Paine spent 37 years in banking, starting with Indiana National Bank, where he rose to president and chief operating officer. At his retirement, he was president and CEO of the Indiana arm of NBD Bank, whose parent company acquired Indiana National in 1992.

As Paine recounted in a 1998 IBJ profile, his career began in 1961, when he walked in to Indiana National’s headquarters unannounced and asked for a meeting with the bank’s chairman, Pat Flynn.

Within five minutes, he was sitting across from Flynn, asking for a job.

"Ten days later, I was in INB's management-training program," Paine recalled.

Paine said in that profile that he had not planned on a career in banking. When he graduated from DePauw University in 1959 with a degree in accounting and economics, his father, who had spent a career with Continental Bank in Chicago, advised him to try a different line of work.

"He had enjoyed his career but didn't think it was a very dynamic industry," Paine recalled.

So the younger Paine became a management trainee at Illinois Bell Telephone Co. But after six months, he didn't think Ma Bell was a very exciting culture, either.

Then he joined Charles Merrill Publishing Co., a textbook publisher in Columbus, Ohio, as a salesman. After 18 months of traveling six, and sometimes seven, days a week, Paine gave banking a second look.

He received offers from all three Chicago banks he approached. But he was nervous about going to work for a competitor of his father's bank, so he looked for a job at INB.

After joining INB, Paine rose quickly through its ranks, getting his big break when the bank ran into trouble in the mid-1970s after getting into the real-estate-development business.

Tom Binford, who had been appointed CEO to help turn around INB, tapped Paine to spearhead strategic planning.

Paine, a commercial lender by training, didn't know anything about strategic planning. But he was willing to learn. At the time, few companies—and even fewer banks—were doing such a thing, so Paine visited companies like General Electric and IBM for pointers.

He was soon promoted to executive vice president, taking an office on the bank's richly appointed fifth floor at the One Indiana Square office tower downtown.

He stayed for nearly a quarter century.

When the strategic plan was executed and INB returned to financial health by 1979, Paine became president of the bank.

Binford, whom many credit with saving INB, told IBJ in 1998 that his faith in Paine was no accident.

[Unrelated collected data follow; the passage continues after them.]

BaSrMgP2 [Cmc21] by r2SCAN+rVV10 and r2SCAN (remark: signs depend on the cell's orientation) => e15 component of the piezoelectric stress tensor 0.05 C/m², e24 component of the piezoelectric stress tensor 0.30 C/m², e31 component of the piezoelectric stress tensor -0.05 C/m², e32 component of the piezoelectric stress tensor 0.44 C/m², e33 component of the piezoelectric stress tensor -0.57 C/m²
orthorhombic As2O5 by DFT-r2SCAN (remark: signs depend on the cell's orientation) => e14 component of the piezoelectric stress tensor 0.12 C/m², e25 component of the piezoelectric stress tensor -0.04 C/m², e36 component of the piezoelectric stress tensor 0.05 C/m²
As3Cd2Ge2P [#5] by r2SCAN+rVV10 and r2SCAN (remark: signs depend on the cell's orientation) => e34 component of the piezoelectric stress tensor -0.01 C/m², e36 component of the piezoelectric stress tensor -0.11 C/m²
Sr2YGaS5 [Cmc21] by DFT-r2SCAN (remark: signs depend on the cell's orientation) => e15 component of the piezoelectric stress tensor 0.12 C/m², e24 component of the piezoelectric stress tensor 0.00 C/m², e31 component of the piezoelectric stress tensor 0.09 C/m², e32 component of the piezoelectric stress tensor 0.23 C/m², e33 component of the piezoelectric stress tensor -0.09 C/m²
Al4BaO8Sr [#44] by DFT-r2SCAN (remark: signs depend on the cell's orientation) => e15 component of the piezoelectric stress tensor 0.10 C/m², e24 component of the piezoelectric stress tensor 0.01 C/m², e31 component of the piezoelectric stress tensor -0.14 C/m², e32 component of the piezoelectric stress tensor 0.21 C/m², e33 component of the piezoelectric stress tensor -1.19 C/m²
B2H8Mn [#118] by r2SCAN and HSE06 (remark: signs depend on the cell's orientation) => e15 component of the piezoelectric stress tensor 0.02 C/m², e31 component of the piezoelectric stress tensor 0.01 C/m²
Ga2STe3Zn [#1] by r2SCAN+rVV10 and r2SCAN (remark: signs depend on the cell's orientation) => e21 component of the piezoelectric stress tensor -0.03 C/m², e22 component of the piezoelectric stress tensor 0.06 C/m², e23 component of the piezoelectric stress tensor 0.00 C/m², e24 component of the piezoelectric stress tensor -0.01 C/m², e25 component of the piezoelectric stress tensor -0.04 C/m², e26 component of the piezoelectric stress tensor -0.02 C/m²
O7Si2SnZr [#5] by DFT-r2SCAN (remark: signs depend on the cell's orientation) => e14 component of the piezoelectric stress tensor -4.09 C/m², e16 component of the piezoelectric stress tensor 2.45 C/m², e21 component of the piezoelectric stress tensor -0.09 C/m², e22 component of the piezoelectric stress tensor -0.29 C/m², e23 component of the piezoelectric stress tensor -0.17 C/m², e25 component of the piezoelectric stress tensor -0.33 C/m²
Ca4O19Ru6 [#197] by r2SCAN and HSE06 (remark: signs depend on the cell's orientation) => e14 component of the piezoelectric stress tensor -0.55 C/m²
MgSe2Zn [#31] by r2SCAN+rVV10 and r2SCAN (remark: signs depend on the cell's orientation) => e15 component of the piezoelectric stress tensor 0.11 C/m², e24 component of the piezoelectric stress tensor 0.12 C/m², e31 component of the piezoelectric stress tensor 0.13 C/m², e32 component of the piezoelectric stress tensor 0.16 C/m², e33 component of the piezoelectric stress tensor -0.30 C/m²
low-temperature 2H-BaMnO3 by r2SCAN+U and HSE06 (remark: signs depend on the cell's orientation) => e15 component of the piezoelectric stress tensor -0.03 C/m², e31 component of the piezoelectric stress tensor -0.42 C/m², e33 component of the piezoelectric stress tensor -1.54 C/m²
CuGaGeS4 [I-4] by DFT-r2SCAN (remark: signs depend on the cell's orientation) => e14 component of the piezoelectric stress tensor 0.09 C/m², e15 component of the piezoelectric stress tensor 0.08 C/m², e31 component of the piezoelectric stress tensor 0.01 C/m², e36 component of the piezoelectric stress tensor 0.12 C/m²
BaLaNO [#29] by DFT-r2SCAN (remark: signs depend on the cell's orientation) => e15 component of the piezoelectric stress tensor 0.04 C/m², e24 component of the piezoelectric stress tensor 0.08 C/m², e31 component of the piezoelectric stress tensor 0.30 C/m², e32 component of the piezoelectric stress tensor 0.34 C/m², e33 component of the piezoelectric stress tensor -2.43 C/m²
CoMnCr2O6 [R3] by r2SCAN+U and HSE06 (remark: signs depend on the cell's orientation) => e11 component of the piezoelectric stress tensor 0.22 C/m², e14 component of the piezoelectric stress tensor 0.17 C/m², e15 component of the piezoelectric stress tensor 0.17 C/m², e22 component of the piezoelectric stress tensor 0.05 C/m², e31 component of the piezoelectric stress tensor 0.23 C/m², e33 component of the piezoelectric stress tensor 0.01 C/m²
LiAlAs2O7 [C2] by DFT-r2SCAN (remark: signs depend on the cell's orientation) => e14 component of the piezoelectric stress tensor -0.74 C/m², e16 component of the piezoelectric stress tensor 0.32 C/m², e21 component of the piezoelectric stress tensor 0.12 C/m², e22 component of the piezoelectric stress tensor -0.52 C/m², e23 component of the piezoelectric stress tensor -0.13 C/m², e25 component of the piezoelectric stress tensor -0.36 C/m²
MoO5Sr2 [#1] by DFT-r2SCAN (remark: signs depend on the cell's orientation) => e11 component of the piezoelectric stress tensor -0.51 C/m², e12 component of the piezoelectric stress tensor -0.01 C/m², e13 component of the piezoelectric stress tensor 0.00 C/m², e14 component of the piezoelectric stress tensor 0.01 C/m², e15 component of the piezoelectric stress tensor 0.00 C/m², e16 component of the piezoelectric stress tensor 0.00 C/m²
AsAu3S3 [#161] by DFT-r2SCAN (remark: signs depend on the cell's orientation) => e15 component of the piezoelectric stress tensor -0.13 C/m², e22 component of the piezoelectric stress tensor -0.02 C/m², e31 component of the piezoelectric stress tensor -0.16 C/m², e33 component of the piezoelectric stress tensor -0.39 C/m²
MgMnS4Zn2 [#121] by r2SCAN and HSE06 (remark: signs depend on the cell's orientation) => e14 component of the piezoelectric stress tensor -0.21 C/m², e36 component of the piezoelectric stress tensor -0.15 C/m²
Bi3O12SbW2 [#1] by DFT-r2SCAN (remark: signs depend on the cell's orientation) => e31 component of the piezoelectric stress tensor 0.41 C/m², e32 component of the piezoelectric stress tensor 1.31 C/m², e33 component of the piezoelectric stress tensor -1.38 C/m², e34 component of the piezoelectric stress tensor 0.67 C/m², e35 component of the piezoelectric stress tensor -0.20 C/m², e36 component of the piezoelectric stress tensor 0.18 C/m²
Ga2SeSi [#122] by DFT-r2SCAN (remark: signs depend on the cell's orientation) => e14 component of the piezoelectric stress tensor 0.40 C/m², e36 component of the piezoelectric stress tensor 0.39 C/m²
AsK3S3 [#198] by r2SCAN+rVV10 and r2SCAN (remark: signs depend on the cell's orientation) => e14 component of the piezoelectric stress tensor 0.01 C/m²
C4H5LiO6 [#4] by r2SCAN+rVV10 and r2SCAN (remark: signs depend on the cell's orientation) => e14 component of the piezoelectric stress tensor -0.03 C/m², e16 component of the piezoelectric stress tensor -0.13 C/m², e21 component of the piezoelectric stress tensor -0.09 C/m², e22 component of the piezoelectric stress tensor -0.03 C/m², e23 component of the piezoelectric stress tensor -0.06 C/m², e25 component of the piezoelectric stress tensor 0.01 C/m²
wurtzite-stannite Cu2GeHgS4 [#31] by DFT-r2SCAN (remark: signs depend on the cell's orientation) => e15 component of the piezoelectric stress tensor 0.26 C/m², e24 component of the piezoelectric stress tensor 0.11 C/m², e31 component of the piezoelectric stress tensor 0.21 C/m², e32 component of the piezoelectric stress tensor 0.29 C/m², e33 component of the piezoelectric stress tensor -0.37 C/m²
SnSbF5 [Cc] by DFT-r2SCAN (remark: signs depend on the cell's orientation) => e11 component of the piezoelectric stress tensor 2.02 C/m², e12 component of the piezoelectric stress tensor -0.22 C/m², e13 component of the piezoelectric stress tensor 0.80 C/m², e15 component of the piezoelectric stress tensor 1.12 C/m², e24 component of the piezoelectric stress tensor -0.37 C/m², e26 component of the piezoelectric stress tensor 0.12 C/m²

"I saw then what I still see in him: enthusiasm, intelligence and the ability to work with people," said Binford, who died in 1999. “The team he helped put together really formed the backbone of our recovery."

In 1980, Binford handed over the reins to INB veteran Tom Miller, whom Paine succeeded in 1994, two years after the bank was acquired by NBD Bancorp. of Detroit for $850 million.
 
"I'll never forget when I told Tom Miller that I wanted him to succeed me," Binford recalled. "Tom said, quite sincerely, 'Are you sure it shouldn't be Andy?'

"I told him, 'I'm sure you're the guy now, and Andy's the guy next.' That's a pretty high compliment to Andy. He's been a winner all his life."

Paine—who also served on the boards of many of Indianapolis’ most prominent companies and not-for-profits—is survived by Jane, his wife of 57 years, four children and eight grandchildren, as well as a sister.

The family is planning a celebration of his life in May or June. Updates will be posted at ajpcubsinb.com, a link that pays homage to his lifelong love of the Chicago Cubs.